Activity
In the text about the "proof" that ln(2) equals half of itself, one line begins with "(1-\frac{1}{2})-\frac{1}{4}". List every difference enclosed in parentheses in that line.

Text

What is wrong with the "proof" for $\ln(2) =\frac{1}{2}\ln(2)$? I have got a question which is as follows:

Is  $\ln(2)=\frac{1}{2}\ln(2)$??

The following argument seems suggesting that the answer is yes:

We have the series $1-\frac{1}{2}+\frac{1}{3}-\frac{1}{4}+\cdots$
  which has a mathematically determined value $\ln(2)=0.693$. 
Now, let's do some rearrangement:
$$1-\frac{1}{2}+\frac{1}{3}-\frac{1}{4}+\frac{1}{5}-\frac{1}{6}+\frac{1}{7}-\frac{1}{8}+\frac{1}{9}-\frac{1}{10}+\frac{1}{11}-\frac{1}{12}......$$
   $$
 (1-\frac{1}{2})-\frac{1}{4}+(\frac{1}{3}-\frac{1}{6})-\frac{1}{8}+(\frac{1}{5}-\frac{1}{10})-\frac{1}{12}.......$$
  $$\frac{1}{2}-\frac{1}{4}+\frac{1}{6}-\frac{1}{8}+\frac{1}{10}-\frac{1}{12}......$$
   $$\frac{1}{2}(1-\frac{1}{2}+\frac{1}{3}-\frac{1}{4}+\frac{1}{5}-\frac{1}{6}+\frac{1}{7}-\frac{1}{8}+\frac{1}{9}-\frac{1}{10}+\frac{1}{11}-\frac{1}{12}......)$$
$$\frac{1}{2}\ln(2).$$


I know that mathematics can't be wrong, and I have done something wrong. But here is my question: where does the argument above go wrong?
 A: Such regrouping of a series is just not guaranteed not to alter the limit or even preserve convergence. 
It would be admissible if the series were absolutely convergent, that is the series of absolute values would converges. But, the current series does not converge absolutely.

Information given

RuInPdRe (space group P4mm) was studied in ML-DFT-r2SCAN, where its elastic constant (C66) equals 78.9 GPa.
triclinic MnSe3 (space group #2) was studied in ML-r2SCAN+rVV10, where its elastic constant (C66) equals 18.4 GPa.
Within ML-r2SCAN+rVV10, Ba2SnTe4 (space group P21/c) is found to have an elastic constant (C66) of 11.1 GPa.
Within ML-DFT-r2SCAN, La2NiSr (space group Cmcm) is found to have an elastic constant (C66) of 10.7 GPa.
Within ML-DFT-r2SCAN, tetragonal Sn32Ge7BiAs35P5 (space group #139) is found to have an elastic constant (C66) of 48.5 GPa.
Sc4PtGa3 (space group P4/mmm) was studied in ML-DFT-r2SCAN, where its elastic constant (C66) equals 70.7 GPa.
Within ML-r2SCAN+rVV10, monoclinic BiTa2S6 (space group #12) is found to have an elastic constant (C66) of 18.2 GPa.
orthorhombic Y3Ag2Al (space group #25) was studied in ML-DFT-r2SCAN, where its elastic constant (C66) equals 44.5 GPa.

Problem solution
The differences in parentheses are $(1-\frac{1}{2})$, $(\frac{1}{3}-\frac{1}{6})$ and $(\frac{1}{5}-\frac{1}{10})$.